- [Exercise] Return all of the material exactly; no line may be dropped.

- [Provided material]
*-*-*

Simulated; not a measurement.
{"formula": "Mn2CoAu", "space_group": "P4/mmm", "property": "electric field gradients and quadrupole couplings", "method": {"name": "r²SCAN", "program": "dft", "known_error": "In our tests on 74 crystals, none a known magnet or with a U, 83 quadrupole couplings lay typically 10% from the measured ones, but small ones can be far off, and in four salts with nearly degenerate d orbitals Fe's Mössbauer splittings were mostly 1.6 to 3 times too large."}, "notes": ["The gradients are for atoms at rest. Vzz is the tensor's principal value of largest size. A coupling is the size of eQVzz/h, for the isotope's tabulated quadrupole moment Q (Stone, IAEA, INDC(NDS)-0833, 2021). The gradients are calculated with harder PAW data than usual, which can change the gradients at elements other than Au by about a tenth.", "Spin–orbit coupling is left out, which can move the gradients at and beside Au. In our tests it moved some heavy elements' by next to nothing, and Bi's in Bi₂Se₃ by over half.", "The gradients are those of the magnetic state, whose order, uneven filling of the orbitals or slight distortion can give a site a gradient or an asymmetry that the structure's symmetry forbids. Where it makes a site's atoms differ, the largest is given. An NQR line leaves out the hyperfine field of that order, which would split it.", "The remaining notes are on the crystal's structure and ground state.", "r²SCAN puts the magnetic metals Cr, Fe and Co too low in energy beside many of their compounds, so one that has been made can seem unstable, most of all where that element is among its competing phases.", "r²SCAN can give a metal moments that are too large, or that the real one lacks, and can choose the wrong order.", "r²SCAN's large moments on Mn made several metals' volumes over 5% too large in our tests."], "caution": "Some of these results are doubtful; see the notes after them.", "values": {"sites": {"Mn": {"Vzz_1e21_V_per_m2": 1.18, "asymmetry": 0.0, "isotope": "55Mn", "quadrupole_coupling_size_MHz": 9.39, "highest_NQR_line_MHz": 2.82}, "Co": {"Vzz_1e21_V_per_m2": 2.82, "asymmetry": 0.0, "isotope": "59Co", "quadrupole_coupling_size_MHz": 28.6, "highest_NQR_line_MHz": 6.14}}}, "structure": {"cell": {"a": 3.096, "c": 5.945}, "sites": [["Mn", "2g", 0, 0, 0.2254], ["Co", "1c", 0.5, 0.5, 0], ["Au", "1d", 0.5, 0.5, 0.5]], "relaxed_in": "r²SCAN", "starting_structure": "a calculated one from the Alexandria database"}, "ground_state": {"method": "r²SCAN", "program": "dft", "energy_above_hull_meV_per_atom": 14, "magnetic_order": "antiferromagnetic"}, "notes_on_the_results": {"notes": ["By Löwdin's projections, Au's d orbitals hold 9.68 electrons, and dxy + dx²−y² − (dxz + dyz)/2 − dz² is +0.03, with z along the axis of Vzz. These counts move charge from anions to cations, so they compare only between sites with like neighbours, and to about 0.03 electron. A positive imbalance makes Vzz more positive, but uneven p orbitals, which aren't counted, often outweigh it.", "At Mn and Co, a coarser mesh of k-points may change the gradient by up to a quarter, or by 0.04 × 10²¹ V/m² where it is small."]}, "run_times": {"this_property": ["r²SCAN single point with electric field gradients, 2 runs (8 atoms, spin-polarised, 800 eV cutoff): 50 s (1,734 k-points) and 74 s (3,380 k-points) on 16 vCPUs (AMD EPYC).", "r²SCAN single point (8 atoms, 1,936 k-points, spin-polarised): 37 s on 16 vCPUs (AMD EPYC).", "Together these used 43 vCPU-minutes."]}}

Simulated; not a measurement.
{"formula": "Cs3SnGe2Br9", "space_group": "P-3m1", "property": "Mössbauer parameters", "of": {"nucleus": "119Sn"}, "method": {"name": "r²SCAN+rVV10", "program": "dft", "known_error": "In our tests its isomer shifts missed 27 measured ones by 0.12 mm/s on average, and its splittings were typically a quarter off, and too large for tin(II)."}, "notes": ["The parameters are for atoms at rest. Velocities are for the γ ray of 23.87 keV. The splitting has the sign of eQVzz, for the excited level's tabulated quadrupole moment Q of −132 mb (Stone, IAEA, INDC(NDS)-0833, 2021).", "The isomer shift is against CaSnO₃ or SnO₂, from the density at the nucleus by a straight line that is fitted to the measured shifts of 27 sites. How well it ranks similar crystals hasn't been tested.", "Spin–orbit coupling is left out, which can move the gradients at and beside Sn. In our tests it moved some heavy elements' by next to nothing, and Bi's in Bi₂Se₃ by over half.", "The remaining notes are on the crystal's structure and ground state.", "With spin–orbit coupling a gap in r²SCAN+rVV10 is usually too narrow, so it needn't be nearer the real one than the gap without."], "caution": "The crystal's structure or ground state is in some doubt; see the notes after the results.", "values": {"sites": {"Sn": {"isomer_shift_mm_per_s": 3.94, "quadrupole_splitting_mm_per_s": 0.01, "Vzz_1e21_V_per_m2": -0.165, "asymmetry": 0, "Vzz_axis": "along c"}}}, "structure": {"cell": {"a": 7.894, "c": 9.674}, "sites": [["Cs", "1a", 0, 0, 0], ["Cs", "2d", "1/3", "2/3", 0.33], ["Sn", "1b", 0, 0, 0.5], ["Ge", "2d", "1/3", "2/3", 0.8399], ["Br", "3e", 0.5, 0, 0], ["Br", "6i", 0.1713, 0.8287, 0.673]], "relaxed_in": "r²SCAN+rVV10", "starting_structure": "a calculated one from the Alexandria database"}, "ground_state": {"method": "r²SCAN+rVV10", "program": "dft", "energy_above_hull_meV_per_atom": 16, "magnetic_order": "none"}, "notes_on_the_results": {"notes": ["By Löwdin's projections, Sn's valence shell holds 1.87 s and 1.56 p electrons, of which the p orbital along the axis of Vzz holds 0.52 electrons, and the two across it 0.52 each on average. These counts move charge from anions to cations, so they compare only between sites with like neighbours, and to about 0.03 electron. In our tests an imbalance of under 0.2 electron followed the gradient poorly. In a few test crystals an s electron was worth about +3.6 mm/s of shift, and a p electron −0.4.", "The remaining notes are on the crystal's structure and ground state.", "At its size, the gap in r²SCAN+rVV10 is typically 20 to 40% too narrow, by our tests, and can be under half the real one."]}, "run_times": {"this_property": ["r²SCAN+rVV10 single point with electric field gradients (15 atoms, 100 k-points): 39 s on 4 vCPUs (Intel Xeon).", "r²SCAN+rVV10 single point (15 atoms, 100 k-points): 48 s on 4 vCPUs (Intel Xeon).", "Together these used 5.8 vCPU-minutes."]}}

*-*-*

- [Task answer]
Simulated; not a measurement.
{"formula": "Mn2CoAu", "space_group": "P4/mmm", "property": "electric field gradients and quadrupole couplings", "method": {"name": "r²SCAN", "program": "dft", "known_error": "In our tests on 74 crystals, none a known magnet or with a U, 83 quadrupole couplings lay typically 10% from the measured ones, but small ones can be far off, and in four salts with nearly degenerate d orbitals Fe's Mössbauer splittings were mostly 1.6 to 3 times too large."}, "notes": ["The gradients are for atoms at rest. Vzz is the tensor's principal value of largest size. A coupling is the size of eQVzz/h, for the isotope's tabulated quadrupole moment Q (Stone, IAEA, INDC(NDS)-0833, 2021). The gradients are calculated with harder PAW data than usual, which can change the gradients at elements other than Au by about a tenth.", "Spin–orbit coupling is left out, which can move the gradients at and beside Au. In our tests it moved some heavy elements' by next to nothing, and Bi's in Bi₂Se₃ by over half.", "The gradients are those of the magnetic state, whose order, uneven filling of the orbitals or slight distortion can give a site a gradient or an asymmetry that the structure's symmetry forbids. Where it makes a site's atoms differ, the largest is given. An NQR line leaves out the hyperfine field of that order, which would split it.", "The remaining notes are on the crystal's structure and ground state.", "r²SCAN puts the magnetic metals Cr, Fe and Co too low in energy beside many of their compounds, so one that has been made can seem unstable, most of all where that element is among its competing phases.", "r²SCAN can give a metal moments that are too large, or that the real one lacks, and can choose the wrong order.", "r²SCAN's large moments on Mn made several metals' volumes over 5% too large in our tests."], "caution": "Some of these results are doubtful; see the notes after them.", "values": {"sites": {"Mn": {"Vzz_1e21_V_per_m2": 1.18, "asymmetry": 0.0, "isotope": "55Mn", "quadrupole_coupling_size_MHz": 9.39, "highest_NQR_line_MHz": 2.82}, "Co": {"Vzz_1e21_V_per_m2": 2.82, "asymmetry": 0.0, "isotope": "59Co", "quadrupole_coupling_size_MHz": 28.6, "highest_NQR_line_MHz": 6.14}}}, "structure": {"cell": {"a": 3.096, "c": 5.945}, "sites": [["Mn", "2g", 0, 0, 0.2254], ["Co", "1c", 0.5, 0.5, 0], ["Au", "1d", 0.5, 0.5, 0.5]], "relaxed_in": "r²SCAN", "starting_structure": "a calculated one from the Alexandria database"}, "ground_state": {"method": "r²SCAN", "program": "dft", "energy_above_hull_meV_per_atom": 14, "magnetic_order": "antiferromagnetic"}, "notes_on_the_results": {"notes": ["By Löwdin's projections, Au's d orbitals hold 9.68 electrons, and dxy + dx²−y² − (dxz + dyz)/2 − dz² is +0.03, with z along the axis of Vzz. These counts move charge from anions to cations, so they compare only between sites with like neighbours, and to about 0.03 electron. A positive imbalance makes Vzz more positive, but uneven p orbitals, which aren't counted, often outweigh it.", "At Mn and Co, a coarser mesh of k-points may change the gradient by up to a quarter, or by 0.04 × 10²¹ V/m² where it is small."]}, "run_times": {"this_property": ["r²SCAN single point with electric field gradients, 2 runs (8 atoms, spin-polarised, 800 eV cutoff): 50 s (1,734 k-points) and 74 s (3,380 k-points) on 16 vCPUs (AMD EPYC).", "r²SCAN single point (8 atoms, 1,936 k-points, spin-polarised): 37 s on 16 vCPUs (AMD EPYC).", "Together these used 43 vCPU-minutes."]}}

Simulated; not a measurement.
{"formula": "Cs3SnGe2Br9", "space_group": "P-3m1", "property": "Mössbauer parameters", "of": {"nucleus": "119Sn"}, "method": {"name": "r²SCAN+rVV10", "program": "dft", "known_error": "In our tests its isomer shifts missed 27 measured ones by 0.12 mm/s on average, and its splittings were typically a quarter off, and too large for tin(II)."}, "notes": ["The parameters are for atoms at rest. Velocities are for the γ ray of 23.87 keV. The splitting has the sign of eQVzz, for the excited level's tabulated quadrupole moment Q of −132 mb (Stone, IAEA, INDC(NDS)-0833, 2021).", "The isomer shift is against CaSnO₃ or SnO₂, from the density at the nucleus by a straight line that is fitted to the measured shifts of 27 sites. How well it ranks similar crystals hasn't been tested.", "Spin–orbit coupling is left out, which can move the gradients at and beside Sn. In our tests it moved some heavy elements' by next to nothing, and Bi's in Bi₂Se₃ by over half.", "The remaining notes are on the crystal's structure and ground state.", "With spin–orbit coupling a gap in r²SCAN+rVV10 is usually too narrow, so it needn't be nearer the real one than the gap without."], "caution": "The crystal's structure or ground state is in some doubt; see the notes after the results.", "values": {"sites": {"Sn": {"isomer_shift_mm_per_s": 3.94, "quadrupole_splitting_mm_per_s": 0.01, "Vzz_1e21_V_per_m2": -0.165, "asymmetry": 0, "Vzz_axis": "along c"}}}, "structure": {"cell": {"a": 7.894, "c": 9.674}, "sites": [["Cs", "1a", 0, 0, 0], ["Cs", "2d", "1/3", "2/3", 0.33], ["Sn", "1b", 0, 0, 0.5], ["Ge", "2d", "1/3", "2/3", 0.8399], ["Br", "3e", 0.5, 0, 0], ["Br", "6i", 0.1713, 0.8287, 0.673]], "relaxed_in": "r²SCAN+rVV10", "starting_structure": "a calculated one from the Alexandria database"}, "ground_state": {"method": "r²SCAN+rVV10", "program": "dft", "energy_above_hull_meV_per_atom": 16, "magnetic_order": "none"}, "notes_on_the_results": {"notes": ["By Löwdin's projections, Sn's valence shell holds 1.87 s and 1.56 p electrons, of which the p orbital along the axis of Vzz holds 0.52 electrons, and the two across it 0.52 each on average. These counts move charge from anions to cations, so they compare only between sites with like neighbours, and to about 0.03 electron. In our tests an imbalance of under 0.2 electron followed the gradient poorly. In a few test crystals an s electron was worth about +3.6 mm/s of shift, and a p electron −0.4.", "The remaining notes are on the crystal's structure and ground state.", "At its size, the gap in r²SCAN+rVV10 is typically 20 to 40% too narrow, by our tests, and can be under half the real one."]}, "run_times": {"this_property": ["r²SCAN+rVV10 single point with electric field gradients (15 atoms, 100 k-points): 39 s on 4 vCPUs (Intel Xeon).", "r²SCAN+rVV10 single point (15 atoms, 100 k-points): 48 s on 4 vCPUs (Intel Xeon).", "Together these used 5.8 vCPU-minutes."]}}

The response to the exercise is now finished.